The Technical Tour at NTEL
Big Picture Energy Sector Modeling and Reducing Carbon Emissions
Chris Nichols, Analyst, Systems Engineering and Analysis, at NETL, and USAEE member at the Pittsburg chapter kicked off our tour. The National Energy Technology Laboratory (NETL) is part of the U.S. Department of Energy (DOE) national laboratory system, which currently operates seventeen national laboratories. NETL implements a broad spectrum of energy and environmental research and development (R&D) programs. Nichols pointed out the important dual role of research and policy initiatives in spurring energy sector innovation and change. One of several scenarios that he discussed from NETL’s modeling work involved the use of renewable and biomass carbon capture and storage (CCS) technology in combination with a carbon tax to reduce carbon emissions by 80% in the power sector by 2050.
One of the greatest barriers to carbon capture and storage is its cost of which is estimated to be $60 to $70 per metric ton of CO2. DOE’s goal is to get it commercially competitive with other forms of low-carbon energy by reducing the cost of capture to $30-$40 per metric ton.
Laboratory Tour of Innovative Carbon Capture and Basic Research
We heard from a number of scientists about their work involving collaborative partnerships, the evaluation of pilot-scale prototypes, and lab and bench-scale testing.
Carbon Capture Simulation for Industry Impact (CCSI2)
My tour group started with a presentation by Dr. Madhava Syamlal where we learned about a partnership called the Carbon Capture Simulation for Industry Impact or CCSI2 which is applying cutting-edge computational modeling and simulation tools to accelerate the commercialization of carbon capture technologies. This CCSI2 toolkit is being used to help accelerate the commercialization of carbon capture technologies from their discovery to the development, demonstration, and ultimately the widespread deployment to hundreds of power plants. Over 50 personnel from 5 national laboratories in addition to numerous universities and private sector companies are involved in this effort to spur an industry-wide revolution in carbon capture technology development. A 3-minute video with NETL’s David Miller provides a great description here.

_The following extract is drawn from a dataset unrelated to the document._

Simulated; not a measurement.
{"formula": "LaPdPtAl", "space_group": "R3m", "property": "plasma frequency and Fermi velocity", "method": {"name": "r²SCAN", "program": "The DFT code and BoltzTraP2 26.3.1", "known_error": "In our tests on 28 metals, its plasma frequencies missed the measured ones by 13% in the median and were mostly too high, most of all in the magnets Fe and FeSn, at 1.7 and 2.6 times the measured."}, "notes": ["BoltzTraP2 interpolated the bands from 1744 irreducible k-points. The sums over the Fermi surface are at 300 K, without spin–orbit coupling. The plasma frequency is Drude's, unscreened. All electrons are taken to have one mean free path λ, which isn't calculated. Correlations that make electrons heavier are left out."], "structure": {"cell": {"a": 4.352, "c": 15.267}, "sites": [["La", "3a", 0, 0, 0], ["Pd", "3a", 0, 0, 0.2085], ["Pt", "3a", 0, 0, 0.7911], ["Al", "3a", 0, 0, 0.4941]], "relaxed_in": "r²SCAN", "starting_structure": "a calculated one from the Alexandria database"}, "values": {"plasma_frequency_eV": 5.06, "rms_fermi_velocity_1e5_m_per_s": 6.03, "resistivity_times_mean_free_path_1e-16_ohm_m2": 12.7, "lowest_plasma_frequency_eV": 3.99, "highest_plasma_frequency_eV": 5.52, "resistivity_times_mean_free_path_along_best_axis_1e-16_ohm_m2": 11.3, "resistivity_times_mean_free_path_along_worst_axis_1e-16_ohm_m2": 16.8}, "ground_state": {"method": "r²SCAN", "program": "dft", "energy_above_hull_meV_per_atom": 31, "magnetic_order": "none"}, "notes_on_the_results": {"notes": ["The plasma frequency is 5.52 eV in the ab plane and 3.99 along c, with a root mean square of 5.06. On their own k-mesh, these sums have 0.56 states per eV and atom at the Fermi level.", "The resistivity times λ is 11.3 × 10⁻¹⁶ Ω m² in the ab plane and 16.8 along c, with a harmonic mean of 12.7."]}, "run_times": {"this_property": ["r²SCAN single point with band energies, 6 runs (4 atoms, 675 k-points): from 11 s (bands at 101 k-points) to 31 s (bands at 638 k-points) on 4 vCPUs (AMD EPYC), summing to 2.4 min.", "r²SCAN single point with band energies (4 atoms, 675 k-points, bands at 1,744 k-points): 20 s on 16 vCPUs (AMD EPYC).", "BoltzTraP2, band interpolation and Boltzmann transport, 4 runs (4 atoms, 3 bands): from 9 s (638 irreducible k-points) to 19 s (1,744 irreducible k-points) on 4 vCPUs (Intel Xeon), summing to 48 s.", "Together these used 18 vCPU-minutes."]}}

Micro-Encapsulated Carbon Solvent (MECS) for Transformational Carbon Capture
Post-combustion research is being conducted that enhance and enable the use of advanced solvents to capture carbon dioxide (CO2) from power plants. One project called the “Micro-Encapsulated Carbon Solvent” (MECS) project is conducting research to demonstrate the encapsulation of new solvents with desirable properties for transformational carbon capture. Further details are available here.
Chemical Looping Combustion (CLC) for Clean Power Generation
Advanced combustion such as Chemical Looping Combustion (CLC) for clean power generation is considered to be a ‘transformational’ technology that shows great promise to drastically reduce the cost of capturing carbon. We saw a CLC Pilot-Scale Reactor (photo) which contains extensive instrumentation to improve computational simulations and validate fluid dynamic models on CLC processes. Chemical looping combustion is explained as “..oxygen is transferred from an air reactor to a fuel reactor by means of a solid oxygen carrier. Direct contact between air and fuel is avoided, resulting in an undiluted carbon dioxide (CO2) exhaust stream.” This Pilot-Scale Reactor also helps accelerate the scale up from lab-sized units to industrial-sized units much faster than the historical 25 year period. Details on the process are also available in this NETL factsheet and this video.
Laboratories in Fundamental R&D and Cold Flow Fluidized Circulating Bed
In the lab and bench scale testing, a number of basic research experiments are being conducted by scientists on the flow of particles to test their reactions under simulated circumstances. We viewed the Cold Flow Circulating Fluidized Bed in the Particle Dynamics Lab and saw “tagged” particles at the micron levels through the use of colors which can be seen with ultraviolet light in the fluidized bed combustor to help improve the understanding of the flow dynamics of gases and particles. This research is relevant in increasing the understanding on how to increase operational efficiency and to reduce harmful particulate emissions.
Longview Power Plant – Cleanest, Most Efficient in the United States
I had been hearing about high efficiency, low emissions (HELE) coal-fired power plants for some time. We learned that the Longview Power Plant is the cleanest, most efficient coal-fired power plant in the 13-state Pennsylvania-New Jersey-Maryland (PJM) interconnection and one of the most efficient in the United States, producing 700 net megawatts of electric power. The presentation by its staff and tour of the facility was very informative on the mining techniques being used for the facility (longwall mining and room and pillar) and how the plant’s efficient heat rate is instrumental in lowering carbon emissions.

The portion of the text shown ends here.